Assume that $f \in L^1([0,\infty)) \cap C([0,\infty))$. Evaluate the limit $$ \lim_{\epsilon \to 0} \frac{1}{\epsilon}\int_0^\infty f(x) e^{-x/\epsilon} \, dx $$
Here is what I think:
First consider $\epsilon>0$.
(1) It's easy to see that for any $x > 0$, $f(x) \frac{1}{\epsilon}e^{-x/\epsilon} \to 0$ pointwise.
(2) Using Calculus, it's easy to see that for any $\epsilon>0$, $\frac{1}{\epsilon}e^{-x/\epsilon} \leq \frac{1}{ex}$. Thus, for $x \in (1,\infty)$, $|f(x)\cdot \frac{1}{\epsilon}e^{-x/\epsilon}| \leq \frac{|f(x)|}{ex} \leq \frac{|f(x)|}{e}$, which is integrable.
(3) For $x \in [0,1]$, $|f(x)|$ is bounded by some constant $C$, so $\displaystyle |f(x)| \frac{1}{\epsilon}e^{-x/\epsilon}\leq C \frac{1}{\epsilon}e^{-x/\epsilon}$, and $\displaystyle \int_0^1 C \frac{1}{\epsilon}e^{-x/\epsilon}\, dx = C \cdot (1-e^{-\epsilon}) \leq C$ for all $\epsilon >0$.

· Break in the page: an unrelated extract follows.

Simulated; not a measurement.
{"formula": "YRh2PdGa4", "space_group": "R-3m", "property": "relaxed structure and formation energy", "method": {"name": "r²SCAN", "program": "dft", "known_error": "On alloys and other crystals with few anions or none in our tests, it missed measured formation enthalpies by 0.05 eV per atom and volumes by 1.5% on average. Its competing phases and elements may have used any of our builds. Put on one zero, their energies agreed within 0.13 meV per atom in nine of ten, but about one magnetic run in fifty ended in another state."}, "notes": ["A learned potential took the relaxation's first steps, and DFT finished it. No distortion of lower symmetry was looked for, except any that an order of spins or orbitals brings, so the crystal may be unstable against one.", "The hull is built from a list of measured and predicted phases of these elements, in the same method. Most of those were relaxed by a learned potential and then loosely by DFT, which in a few left the potential's cell as it was.", "In our tests the cohesive energies of 22 transition metals missed by 0.4 eV per atom on average, and a compound carries its elements' errors in proportion.", "The states at the Fermi level are averaged over about 0.1 eV.", "A label such as Ga1 counts that element's sites, in the structure's order.", "The formation energy is relative to hcp Y (ferromagnetic in r²SCAN, unlike the real metal; the moments lower that metal by about 40 meV per Y atom), fcc Rh, fcc Pd (ferromagnetic in r²SCAN, unlike the real metal; the moments lower that metal by about 10 meV per Pd atom) and α-Ga.", "Our list of phases has no other structure of this formula, so none was compared."], "structure": {"cell": {"a": 4.217, "c": 25.799}, "sites": [["Y", "3a", 0, 0, 0], ["Rh", "6c", 0, 0, 0.2322], ["Pd", "3b", 0, 0, 0.5], ["Ga", "6c", 0, 0, 0.1289], ["Ga", "6c", 0, 0, 0.399]], "relaxed_in": "r²SCAN", "before_relaxation": {"source": "a calculated one from the Alexandria database", "space_group": "R-3m", "cell": {"a": 4.266, "c": 25.745}, "sites": [["Y", "3a", 0, 0, 0], ["Rh", "6c", 0, 0, 0.2343], ["Pd", "3b", 0, 0, 0.5], ["Ga", "6c", 0, 0, 0.1289], ["Ga", "6c", 0, 0, 0.3977]]}}, "values": {"formation_energy_eV_per_atom": -0.705, "energy_above_hull_meV_per_atom": 98, "cohesive_energy_eV_per_atom": 4.51, "band_gap_eV": 0.0, "states_at_fermi_level_per_eV_per_atom": 0.43, "unenhanced_sommerfeld_coefficient_mJ_per_K2_per_mol_of_atoms": 1.0, "density_g_per_cm3": 8.53, "volume_Å3_per_atom": 16.55, "magnetic_order": "none", "dimensions_of_bonding": 3, "is_polar": false, "nearest_neighbours_Å": {"Rh–Ga": 2.54, "Pd–Ga": 2.6, "Y–Ga": 2.97}, "neighbours": {"Y": "8 Ga (6 at 2.97 and 2 at 3.33 Å)", "Rh": "7 Ga (3 at 2.54, 3 at 2.60 and 1 at 2.66 Å) and 3 Pd at 2.96 Å", "Pd": "8 Ga (2 at 2.60 and 6 at 2.62 Å) and 6 Rh at 2.96 Å", "Ga1": "4 Rh (3 at 2.54 and 1 at 2.66 Å), 3 Pd at 2.62 Å, 6 Ga (3 at 2.93 and 3 at 3.12 Å) and 1 Y at 3.33 Å", "Ga2": "3 Rh at 2.60 Å, 1 Pd at 2.60 Å, 3 Ga at 2.93 Å and 3 Y at 2.97 Å"}, "shortest_distances_of_other_pairs_Å": {"Y–Rh": 3.57}, "lowest_mixture_of_other_formulas": [{"formula": "Y2Rh3Ga5", "space_group": "Ibam", "share_of_atoms": 0.365, "formation_energy_eV_per_atom": -0.876, "structure_is_from": "OQMD"}, {"formula": "YPd6Ga4", "space_group": "P-6m2", "share_of_atoms": 0.229, "formation_energy_eV_per_atom": -0.785, "structure_is_from": "Alexandria"}, {"formula": "Y2Rh3Ga9", "space_group": "Cmcm", "share_of_atoms": 0.219, "formation_energy_eV_per_atom": -0.766, "structure_is_from": "the Materials Project"}, {"formula": "RhGa", "space_group": "Pm-3m", "share_of_atoms": 0.188, "formation_energy_eV_per_atom": -0.727, "structure_is_from": "the Materials Project"}], "energy_above_that_mixture_meV_per_atom": 98}, "notes_on_the_results": {"notes": ["No lower state came from starting with parallel or opposed spins."]}, "run_times": {"relaxation_and_ground_state": ["The learned potential PET-MAD, first guess at the structure, which DFT may not use (8 atoms): 10 s on 4 vCPUs (AMD EPYC).", "r²SCAN single point, 8 runs (8 atoms): from 12 s (100 k-points, spin-polarised) to 22 s (338 k-points, spin-polarised, light settings) on 4 vCPUs (Intel Xeon), summing to 2.3 min.", "r²SCAN single point, 4 runs (16 atoms, spin-polarised, light settings): from 10 s (169 k-points) to 26 s (196 k-points) on 16 vCPUs, summing to 67 s.", "r²SCAN relaxation (8 atoms, 392 k-points, 5 steps): 5 s on 16 vCPUs (AMD EPYC).", "r²SCAN single point with band energies (8 atoms, 392 k-points, bands at 208 k-points): 7 s on 16 vCPUs (AMD EPYC).", "Together these used 31 vCPU-minutes."]}}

Hence, by Dominated Convergence Theorem (generalized), we conclude that the integral converges to $0$ as $\epsilon \to 0^+$.
Then consider $\epsilon <0$, which is where I think the problem lies.

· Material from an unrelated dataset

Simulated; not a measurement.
{"formula": "Ti4SnN2Se", "space_group": "P-6m2", "property": "orbital make-up of the electronic states", "method": {"name": "r²SCAN, with Löwdin's projections of the states", "program": "our DFT code", "known_error": "In our tests on 61 crystals, our DFT code and VASP agreed within 0.05 eV on a centre and 1 point on a share nine times in ten, but another choice of orbitals often changes a share by 10 to 60% of itself, and typically moves a centre by 0.1 eV, or by 0.3 for an early metal's d and 0.7 for a metal's p."}, "notes": ["Our DFT code projects the states on free atoms' orbitals, made orthogonal by Löwdin's method, and our own script averages over energy, so counts and shares are approximate.", "A shell's centre is the mean energy of the middle 80% of its filled states, over all its element's atoms, and its marks are the means around their 10% and 90% points. Its count includes its share of the bonds, so a formally empty shell has one too.", "What a shell has below the lowest energy that is counted, as in the 2s bands of N, O and F, is left out, so its count can be short.", "Energies are from the Fermi level, and states are counted down to −12 eV, or −17 for Sn 5s. A shell may have gaps between its marks, so its centre is a mean and needn't be a level. Weight in a distant band can pull a mark far out, and the centre too.", "Densities of states are of both spins, and are converged to about 5%, except beside narrow peaks and in dips. Those at the Fermi level are averaged over about 0.1 eV, so beside a steep edge they take in its tail.", "The rest of the states lies in shells that aren't named, such as most elements' outer s, or in no orbital, as between the atoms. Most metals' empty p shells aren't projected on, so their neighbours' counts and shares take in part of that weight.", "These states are calculated without spin–orbit coupling, which would split Se 4p and Sn 5p."], "values": {"filled_shells": {"Ti 3d": {"electrons_per_atom": 2.8, "centre_eV": -2.77, "lower_mark_eV": -6.2, "upper_mark_eV": -0.3}, "Sn 5s": {"electrons_per_atom": 1.5, "centre_eV": -7.83, "lower_mark_eV": -10.7, "upper_mark_eV": -3.6}, "Sn 5p": {"electrons_per_atom": 2.9, "centre_eV": -3.54, "lower_mark_eV": -8.1, "upper_mark_eV": -1.4}, "N 2p": {"electrons_per_atom": 4.2, "centre_eV": -5.59, "lower_mark_eV": -6.8, "upper_mark_eV": -4.5}, "Se 4p": {"electrons_per_atom": 4.5, "centre_eV": -4.98, "lower_mark_eV": -7.2, "upper_mark_eV": -2.4}}, "states_at_the_fermi_level_per_eV_per_atom": 0.52, "mean_states_per_eV_per_atom_in_ranges_from_the_fermi_level": {"−1.5 to 0 eV": 0.39, "−0.3 to 0 eV": 0.54, "0 to 0.3 eV": 0.5, "0 to 1.5 eV": 0.75}, "shares_at_the_fermi_level_percent": {"Ti 3d": 85, "Sn 5p": 6, "N 2p": 3, "Se 4p": 3, "Sn 5s": 1, "the rest": 3}, "states_at_the_fermi_level_per_eV_per_atom_of_its_element": {"Ti 3d": 0.89, "Sn 5s": 0.036, "Sn 5p": 0.23, "N 2p": 0.059, "Se 4p": 0.11}}, "structure": {"cell": {"a": 3.212, "c": 12.379}, "sites": [["Ti", "2g", 0, 0, 0.3509], ["Ti", "2h", "1/3", "2/3", 0.1858], ["Sn", "1a", 0, 0, 0], ["N", "2i", "2/3", "1/3", 0.2675], ["Se", "1d", "1/3", "2/3", 0.5]], "relaxed_in": "r²SCAN", "starting_structure": "a calculated one from the Open Quantum Materials Database"}, "ground_state": {"method": "r²SCAN", "program": "our DFT code", "energy_above_hull_meV_per_atom": 43, "magnetic_order": "none"}, "notes_on_the_results": {"notes": ["Within 1.5 eV of the Fermi level the density of states, per eV and atom and averaged over about 0.1 eV, is highest (1.12) at +1.20 eV. Within 1.5 eV of the Fermi level it is lowest (0.21) at −0.90 eV."]}, "run_times": {"this_property": ["Our DFT code, r²SCAN single point with density of states (8 atoms, 507 k-points, 3,456-point k-mesh for the density of states): 57 s on 4 vCPUs (AMD EPYC)."]}}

(4) As $\epsilon \to 0^-$, for each $x \in (0,\infty)$, $f(x)\frac{1}{\epsilon}e^{-x/\epsilon} \to \pm\infty$, so there is no reason why the integral should converge.
I was wondering if the analysis is correct -- any help is appreciated!
As you have observed, I think that the limit has to be considered only for $\epsilon \to 0^+$.
Given that, your analysis based on the Dominated Convergence Theorem seems not correct. (I have some doubt for your case (3).)
So, let $\epsilon > 0$ and consider the change of variable $y = x/\epsilon$. You get $$ \frac{1}{\epsilon} \int_0^\infty f(x) e^{-x/\epsilon}\, dx = \int_0^\infty f(\epsilon y) e^{-y}\, dy. $$ Since $f$ is continous, you can prove that the last integral converges to $f(0)$ as $\epsilon \to 0^+$. This fact can be proved by splitting the integral in to parts. Given $K > 0$, we have $$ \int_0^\infty f(\epsilon y) e^{-y}\, dy = \int_0^K f(\epsilon y) e^{-y}\, dy + \int_K^\infty f(\epsilon y) e^{-y}\, dy. $$ The second integral at rhs is easily estimated by $$ \left|\int_K^\infty f(\epsilon y) e^{-y}\, dy\right| \leq e^{-K} \|f\|_{L^1}. $$ To the first integral at rhs we can apply the Dominated Convergence Theorem. Namely, if $0 < \epsilon < 1$ and $M := \max_{[0,K]} |f|$ we get $$ |f(\epsilon y) e^{-y}| \leq M e^{-y} \qquad \forall y\in [0, K]. $$ Hence $$ \lim_{\epsilon\to 0+} \int_0^K f(\epsilon y) e^{-y}\, dy = f(0) (1 - e^{-K}). $$ You can now get the conclusion sending $K\to +\infty$ in the relation $$ \limsup_{\epsilon\to 0+} \left| \int_0^\infty f(\epsilon y) e^{-y}\, dy - f(0) \right| \leq (|f(0)| + \|f\|_{L^1}) e^{-K}. $$